4.1 Experimental setting
We will introduce the selected dataset, evaluation metrics, and implementation details in this part separately.
4.1.1 Dataset
It is difficult to obtain simultaneously hazy scene images with their ground truth counterparts in the real world. Therefore, we usually need to train the network in a supervised method by mainly synthetic hazy datasets. We train our FAM-Net on the large synthetic dataset, Haze4k [33], and test on the Haze4k test set. The train set of Haze4k contains 3000 hazy images with ground truth images, and the test set contains 1000 hazy images with ground truth images. In addition, to further verify the dehazing effect of our method on real-world hazy images, we select the real outdoor benchmark dataset BeDDE [35]. This dataset collected 208 images from 23 cities in China under different weather conditions.
4.1.2 Evaluation metrics
To evaluate the performance of our network, we used three reference metrics, peak signal to noise ratio (PSNR), structural similarity index (SSIM), and learned perceptual image patch similarity (LPIPS) [36]. And two non-reference metrics, the visibility index (VI) and the realness index (VI) [35], respectively. These metrics are usually used in haze removal tasks to evaluate image quality criteria.

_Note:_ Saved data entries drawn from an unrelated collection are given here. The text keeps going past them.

compound & case & functional & remark & E_seg,min (bulk interstitial reference in NiSi2, negative = bound) [eV] \\
\hline
interstitial C at the Σ3 (111)[1-10] symmetric tilt grain boundary in fluorite NiSi2 & areal solute density 1/0.88 nm⁻² & RPBE & not checked against measurements & -0.92 \\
| Compound | Symmetry | Method | Result |
|---|---|---|---|
| Pr(NO3)(OH)2 | P21 | r2SCAN+rVV10 | 5d orbital population per Pr atom (occupied states) 1.1; band center ε_5d − E_VBM of occupied Pr states -2.42 eV; 2p orbital population per N atom (occupied states) 1.8; band center ε_2p − E_VBM of occupied N states -7.64 eV; 1s orbital population per H atom (occupied states) 0.3; band center ε_1s − E_VBM of occupied H states -4.70 eV |
| BaSm2S4 | Pnma | r2SCAN+rVV10 | 5p orbital population per Ba atom (occupied states) 6.0; band center ε_5p − E_VBM of occupied Ba states -11.95 eV; 5d orbital population per Sm atom (occupied states) 1.8; 3p orbital population per S atom (occupied states) 4.9; band center ε_3p − E_VBM of occupied S states -1.63 eV |
| CsGdW2O8 | P-3m1 | DFT (r2SCAN) | 5d orbital population per W atom (occupied states) 3.2; band center ε_5d − E_VBM of occupied W states -3.11 eV; 2p orbital population per O atom (occupied states) 4.8; band center ε_2p − E_VBM of occupied O states -1.57 eV |
| TlAs4O6Br | P6/mmm | r2SCAN+rVV10 | 4p orbital population per As atom (occupied states) 1.7; band center ε_4p − E_VBM of occupied As states -4.43 eV; 2p orbital population per O atom (occupied states) 4.8; band center ε_2p − E_VBM of occupied O states -3.92 eV; 4p orbital population per Br atom (occupied states) 5.6; band center ε_4p − E_VBM of occupied Br states -1.20 eV |
| C16H32O4 | P-1 | r2SCAN+rVV10 | 2p orbital population per C atom (occupied states) 3.0; band center ε_2p − E_VBM of occupied C states -3.90 eV; 1s orbital population per H atom (occupied states) 0.8; band center ε_1s − E_VBM of occupied H states -4.61 eV; 2p orbital population per O atom (occupied states) 4.4; band center ε_2p − E_VBM of occupied O states -2.87 eV |
| ordered K0.5Na0.5B6H6 | P1 | DFT (r2SCAN) | 3p orbital population per K atom (occupied states) 6.0; band center ε_3p − E_VBM of occupied K states -11.84 eV; 2p orbital population per B atom (occupied states) 2.4; band center ε_2p − E_VBM of occupied B states -2.33 eV; 1s orbital population per H atom (occupied states) 1.0; band center ε_1s − E_VBM of occupied H states -2.55 eV |
| Mn3Ni12Sn | P4/mmm | DFT (r2SCAN) | 5p orbital population per Sn atom (occupied states) 3.1; occupied Sn 5p band centre relative to E_F -4.67 eV |
| ZnScInTe3 | Pnma | r2SCAN+rVV10 | 5p orbital population per In atom (occupied states) 1.1; 5s orbital population per Te atom (occupied states) 1.8; band center ε_5s − E_VBM of occupied Te states -11.26 eV; 5p orbital population per Te atom (occupied states) 4.7; band center ε_5p − E_VBM of occupied Te states -2.69 eV |
| La2RuIr3Si4 | P-4m2 | DFT (r2SCAN) | 5d orbital population per La atom (occupied states) 2.2; occupied La 5d band centre relative to E_F -3.05 eV; 4f orbital population per La atom (occupied states) 0.2; occupied La 4f band centre relative to E_F -2.09 eV; 4d orbital population per Ru atom (occupied states) 7.5; occupied Ru 4d band centre relative to E_F -2.44 eV |
| Sr3Mg4Ge4 | Immm | DFT (r2SCAN) | 4s orbital population per Ge atom (occupied states) 1.7; occupied Ge 4s band centre relative to E_F -8.54 eV; 4p orbital population per Ge atom (occupied states) 4.2; occupied Ge 4p band centre relative to E_F -2.25 eV |
| C9H7Cl2NO | P-1 | r2SCAN+rVV10 | 2p orbital population per C atom (occupied states) 2.6; band center ε_2p − E_VBM of occupied C states -5.47 eV; 1s orbital population per H atom (occupied states) 0.6; band center ε_1s − E_VBM of occupied H states -6.46 eV; 2p orbital population per O atom (occupied states) 4.7; band center ε_2p − E_VBM of occupied O states -4.99 eV |
| KNaPrNbO5 | P4/nmm | DFT (r2SCAN) | 2p orbital population per O atom (occupied states) 4.9; band center ε_2p − E_VBM of occupied O states -1.91 eV |
| ScCoRh2Ga4 | R-3m | DFT (r2SCAN) | 3d orbital population per Sc atom (occupied states) 1.9; occupied Sc 3d band centre relative to E_F -1.80 eV; 3d orbital population per Co atom (occupied states) 7.9; occupied Co 3d band centre relative to E_F -1.99 eV; 4d orbital population per Rh atom (occupied states) 8.4; occupied Rh 4d band centre relative to E_F -2.86 eV |
| ErCoGe2 | Cmcm | DFT (r2SCAN) | 5d orbital population per Er atom (occupied states) 2.2; occupied Er 5d band centre relative to E_F -2.96 eV; 3d orbital population per Co atom (occupied states) 8.0; occupied Co 3d band centre relative to E_F -1.66 eV; 4s orbital population per Ge atom (occupied states) 1.3; occupied Ge 4s band centre relative to E_F -9.25 eV |
| low-temperature tetragonal Pr2NiO4 | - | r2SCAN+U | 5d orbital population per Pr atom (occupied states) 1.3; band center ε_5d − E_VBM of occupied Pr states -3.43 eV; 3d orbital population per Ni atom (occupied states) 8.2; band center ε_3d − E_VBM of occupied Ni states -2.79 eV; 2p orbital population per O atom (occupied states) 5.0; band center ε_2p − E_VBM of occupied O states -2.94 eV |
| Zr2Ni3As3 | Pnma | DFT (r2SCAN) | 4d orbital population per Zr atom (occupied states) 3.2; occupied Zr 4d band centre relative to E_F -3.01 eV; 3d orbital population per Ni atom (occupied states) 8.9; occupied Ni 3d band centre relative to E_F -2.24 eV; 4s orbital population per As atom (occupied states) 1.5; occupied As 4s band centre relative to E_F -12.37 eV |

| crystal | space group | theory | result |
|---|---|---|---|
| AlZn$_3$Zr$_2$ | Pmm2 | r2SCAN | net spin moment 0.0 μ_B/atom |
| InMgLi | P6$_3$/mmc | r2SCAN, for the best-conducting or the mean polarisation | lowest plasmon energy for the most conductive or the average polarisation 11.41 eV |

First-principles data

CCSD(T)//ωB97X-D3(BJ) predicts that the gas-phase dissociative ionization e⁻ + Si(vinyl)Cl3 → SiCl3 + C2H3⁺ + 2 e⁻ (remark: not checked against measurements) has a 0 K thermochemical limit for the reaction of 12.95 eV.
r2SCAN+rVV10 gives the reaction N-H* + AsH3 → N-AsH2* + H2 on a-Si2N2O surface with 1.7 NH2 nm⁻², 3.4 OH nm⁻² and 3.4 NH nm⁻² (1.18 nm² supercell) (remark: this method missed its lab check on barriers; its edge-sharing tetrahedra may be unusually reactive; one patch of a glass that a learned potential made; the slab has a lower form) an activation barrier relative to the adsorbed state of 2.23 eV and a transition-state level, with the zero of energy at the separated reactants of 1.91 eV.
RPBE//rev-vdW-DF2 predicts that the reaction N2H4* → 2 NH2* on Mo(110) precovered with 1.7 PhEt per nm² (1.75 nm² cell, PhEt: ethylbenzene) (remark: the search may have missed a lower arrangement of the layer; any barrier to entering the layer is left out) has a transition-state energy relative to the gas-phase reactant of -0.02 eV.
r2SCAN gives InGaZnO4 (space group R3m) with 6.25% Ge substitution on the Zn sublattice (7.7×10²⁰ cm⁻³) (Ga/Zn layer-ordered crystal, periodic neutral dopants, pristine r2SCAN cell, no SOC) (remark: not checked against measurements) a Fermi level relative to the conduction band minimum of 1.423 eV.
r2SCAN gives B on an interstitial site at the Shockley partial with a 90° angle between Burgers vector and dislocation line in silicon (Si) in Fd-3m (Burgers vector 1/6⟨112⟩, line along ⟨110⟩, glide plane (111), core structure: glide set, with the single-period reconstruction, one defect per 15.4 Å of line) (remark: not checked against measurements) a core-site defect level (0/-1) above bulk Ev of 0.41 eV and a Fermi level above the bulk VBM at which the defect in the bulk changes between charge states +1 and -1 of 0.64 eV.
PBE0-D3(BJ)//ωB97X-D3(BJ) predicts that the gas-phase dissociative electron attachment e⁻ + Hf(vinyl)4 → Hf(vinyl)3 + C2H3⁻ (remark: not checked against measurements) has a 0 K thermochemical limit for the reaction of 3.05 eV.
LAK ΔSCF on r2SCAN geometries predicts that a Zn atom (neighbours O at 2.04, 2.07, 2.08 and 2.11 Å; H at 1.71 Å; nearest metal Zn at 2.66 Å; 1.71 Å from the defect) at interstitial H (charge -1; as H on metal; nearest metals Zn at 1.7 Å, In at 1.9 Å, Zn at 2.4 Å, In at 3.1 Å and Ga at 3.5 Å) in amorphous-phase InGaZnO4 (remark: not checked against measurements; a learned potential made the glass; usually not the lowest form at this charge; without the cell's charged background, about 0.2 eV higher per unit of positive charge) has an EB(Zn 2p) − ⟨EB(Zn 2p, defect-free film)⟩ of -0.09 eV.
r2SCAN+rVV10 gives bulk cubic (Fm-3m) HfO2 (remark: not checked against measurements) a volume per cation of 32.00 Å³ and a ΔE_tot w.r.t. the bulk P21/c phase of 203.1 meV per cation.
harmonic transition-state theory on rev-vdW-DF2 predicts that SiHCl3(ads) → SiCl3(ads) + H(ads) on Si-terminated NbSi2(10-12) (remark: this method missed its lab check on barriers; the saddle is mainly another motion than the bond's breaking) has a log10 of the forward rate constant in s⁻¹ at 200 °C of 10.8, a log10 of the forward rate constant in s⁻¹ at 300 °C of 11.0, a log10 of the forward rate constant in s⁻¹ at 400 °C of 11.1, a log10 of the reverse rate coefficient in s⁻¹ per surface site at 300 °C, for unit coverages of the reacting species of 3.0 and a log10 of the probability of reaction per surface impingement from the gas at 300 °C of -1.9.
r2SCAN on HSE06 geometries gives an oxygen atom occupying a nitrogen lattice site in aluminum nitride (AlN) (charge 0, spin 1/2, about Cs symmetry, nucleus: O with 4 Al at 1.85 to 2.03 Å, part of the defect, 2.03 Å from the atom with the most spin) (remark: this charge is never the stable one) a CQ(¹⁷O) of -0.79 MHz and an integrated spin magnetization in the atom's Voronoi volume of 0.105 electrons.
r2SCAN+rVV10 predicts that one Ne atom in vitreous SiO2 (at the minimum-energy site of one simulation cell, centre 2.95 Å from the closest atom of the guest-free glass, closest contact Ne···O = 2.97 Å) (remark: not checked against measurements; a learned potential made the glass) has a solution energy E_sol (gas-phase reference, negative = bound) of -0.16 eV and a zero-point energy (ZPE) contribution to the energy of solution of 0.01 eV.
rev-vdW-DF2 predicts that RuO adsorbed on O-precovered Ru(0001) with 7.9 O atoms per nm² (surface cell area 1.02 nm²) (remark: this method missed its lab check on clean surfaces) has a formation energy relative to Ru(s), H2O(g) and H2(g) of 2.53 eV and a weakening of adsorption relative to the clean surface (positive if weaker) of 1.31 eV.
rev-vdW-DF2 predicts that subsurface H_i in Rh(111) (8 H* per cell, areal density 14.2 nm⁻², weakest-binding one moved to its minimum-energy site 2.15–4.3 Å under the surface, other H* staying adsorbed) has a max. host atom displacement (combined effect of all H in the cell) of 0.09 angstrom and a host-lattice strain energy per cell due to all H atoms of 0.20 eV.
ωB97M(2)//PBE0-D3(BJ) gives the gas-phase reaction BBr3(PH3) → BBr3 + PH3 (remark: this method missed its lab check) a bond dissociation enthalpy at 298 K of 45.0 kJ/mol.
r2SCAN predicts that chlorine incorporated in place of oxygen in an amorphous oxide of In, Ga and Zn in the atomic ratio 3:2:1 (charge -1, as a chloride ion, with two electrons trapped near it, with Cl bonded to Zn at 2.25 Å, Ga at 2.35 Å, In at 2.68 Å) (remark: a learned potential made the glass) has a harmonic wavenumber of the highest localised defect vibration (host immobilised) of 288 cm-1 and a Bader charge of that Cl of -0.64 e.
r2SCAN+rVV10 predicts that the O_N–V_Al complex at the 180° domain wall parallel to (10-10) in wz-AlN (IDB* inversion domain boundary, zigzag, net defect charge -2e, x, y, z = (0.333, 0.667, 0) and (0.333, 0.667, -0.5) in the nonpolar parent phase, one defect in every 93 Å² of boundary) has a d_min(O) at the lowest-energy domain-wall site of 1.82 angstrom, a Bader atomic charge of O in the minimum-energy configuration at the domain wall of -1.77 e, a shortest oxygen bond in the energetically preferred domain of 1.81 angstrom and a QTAIM (Bader) net charge of O in its favored domain of -1.76 e.
transition-state theory on rev-vdW-DF2//r2SCAN+rVV10 (no better than guessing on published processes) gives the initial uptake of tricarbonyl(trimethylenemethane)ruthenium after the inhibitor (dimethylamino)trimethylsilane (100 Pa; a full layer wherever it stays) on pair of bare Pt(111) and, as its reference, amorphous SiO2 with 4.1 OH/nm² (partial pressure of the precursor: 10 Pa) (remark: this method missed its lab check on sticking probabilities; first steps on ideal surfaces, not a film's selectivity; one patch of a glass that a learned potential made; the limits are for a further step that takes 1 s or no time; the reference surface relaxed to a lower form; the slab has a lower form; this approach missed its lab check on selectivity; uptake on Pt(111) is rough; uptake on SiO2 is rough) a lower bound on the base-10 logarithm of the uptake rate on Pt(111) relative to SiO2 at 150 °C of 22.0, a lower bound on the base-10 logarithm of the uptake rate on Pt(111) relative to SiO2 at 250 °C of 17.8, a log10(uptake rate on Pt(111) / uptake rate on SiO2) at 150 °C, upper limit of 27.2 and a log10(uptake rate on Pt(111) / uptake rate on SiO2) at 250 °C, upper limit of 23.3.
r2SCAN ΔSCF gives Pb on Ga's site in β-Ga2O3 in C2/m (charge +1, on the Ga site with 6 O at 1.94 to 2.07 Å, atom: O with 2 Ga at 1.86 to 1.97 Å and 1 Pb at 2.11 Å, 2.1 Å from the defect) (remark: such values missed their lab check) an O 1s BE shift referenced to the same crystallographic site in the pristine host of 0.56 eV, an O 1s core-level binding energy shift relative to the average over O sites in the perfect crystal of 0.34 eV, an initial-state term of ΔEB(O 1s) (defective minus perfect crystal, same site) of 0.92 eV and a screening contribution to the O 1s binding-energy shift with respect to the corresponding site in the pristine crystal of -0.36 eV.
scalar-relativistic r2SCAN predicts that an isolated system of one neutral phosphorus atom and one neutral arsenic atom (spin treatment: unrestricted, state: lowest found) has a difference between the numbers of majority- and minority-spin electrons at 0.5 Å of 2, a difference between the numbers of majority- and minority-spin electrons at 0.6 Å of 2, a difference between the numbers of majority- and minority-spin electrons at 0.7 Å of 0.00, a difference between the numbers of majority- and minority-spin electrons at 0.8 Å of 0.00, a difference between the numbers of majority- and minority-spin electrons at 0.9 Å of 0.00 and a difference between the numbers of majority- and minority-spin electrons at 1 Å of 0.00.
transition-state theory with Eckart tunneling on ωB97M-V//ωB97X-D3(BJ) gives the gas-phase protolysis MoO2Br2 + HN(CH3)2 → MoO2(N(CH3)2)Br + HBr (remark: this method missed its lab check on rates) a log₁₀ reaction probability per collision (100 °C, high-pressure limit) of -10.6, a log₁₀ reaction probability per collision (200 °C, high-pressure limit) of -9.5, a log₁₀ reaction probability per collision (300 °C, high-pressure limit) of -8.7 and a log₁₀ reaction probability per collision (400 °C, high-pressure limit) of -8.2.
ωB97M-V/C-PCM//B3LYP-D4 with no outer waters gives the aqueous equilibrium [Y(H2O)8]³⁺ + HPO4²⁻ ⇌ [Y(HPO4)(H2O)8]⁺ (ligand, in any protonation state: phosphate) (remark: the same calculation in ωB97M-V/SMD missed its lab check) a decadic logarithm of the complexation constant at 25 °C of 26.7.
r2SCAN+rVV10 gives non-polar orthorhombic HfO2 (space group Pbcn) co-doped with 6.25 cat.% La and 6.25 cat.% Ta (cell and ions relaxed to zero stress, single Hf28La2Ta2O64 SQS cell) (remark: not checked against measurements) an E − E_Pca2_1 of 48.2 meV per formula unit.
transition-state theory on rev-vdW-DF2//r2SCAN+rVV10 predicts that the reaction Ru(PhEt)(Et-chd·H)* + H2 → RuH(PhEt)(Et-chd·H)* + H* (with that H on an atom that held the fragment) on a-Al2O3 with 7.2 OH groups per nm² after chemisorption of Ru(PhEt)(Et-chd) at a surface O-H site to form O-Ru(PhEt)(Et-chd·H)* (1.11 nm² periodic slab, gas held at 10 Pa) (remark: not checked against measurements; a by-product's leaving isn't counted; a lower path may exist; a product has no bond to the surface, and might desorb; one patch of a glass that a learned potential made; other bonds change too; the adsorbed and transition states count from slightly different forms of the surface; the product can fall back, so it assumes a further step that takes 1 s; the reference surface relaxed to a lower form; the slab has a lower form; the surface rearranged as it relaxed; with estimated vibrations) has a log10 of the net rate per site in s⁻¹ at 150 °C, for this reaction in the absence of competing ones of -6.1, a log10 of the net rate per site in s⁻¹ at 250 °C, for this reaction in the absence of competing ones of -4.2, a log10 of the net rate per site in s⁻¹ at 350 °C, for this reaction in the absence of competing ones of -2.9 and a log10 of the net rate per site in s⁻¹ at 450 °C, for this reaction in the absence of competing ones of -2.7.
HSE06 predicts that V_N near the Si3N4/Al0.25Ga0.75N interface on the polar faces of Al0.25Ga0.75N (Si3N4/Al0.25Ga0.75N interface #2 (N-polar, (000-1)), 1.8 Å on the amorphous Si3N4 side, bonded to 3 Si) (remark: one site in one model) has a spin-only total magnetic moment of the supercell, charge state +3 of 0.00 μ_B and a shortest distance between Si atoms on opposite sides of the vacancy, charge state +3 of 4.65 angstrom.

4.1.3 Implementation details
For the training of our FAM-Net, the Adam optimizer implements an initial learning rate \(\alpha =10^{-4}\) . The ADAM algorithm [37] with default parameter settings uses as the optimizer. In addition, the Cosine Annealing strategy used in [38] uses to adjust the learning rate of FAM-Net training. We set the epoch to 100 and the initial learning rate to \(e^{-4}\). In particular, for clear and hazy images, each image was cropped to a size of 512\(\times \)512. In addition, the loss function parameters in (12) set to \(\lambda _{1}\)=0.1, \(\lambda _{2}\)=1, \(\lambda _{3}\)=0.5, respectively. In addition, the network was trained and tested on Ubuntu 18.0.3 LTS using Pytorch 0.4.1 with one NVIDIA Tesla P40 GPU and batch size set to 10.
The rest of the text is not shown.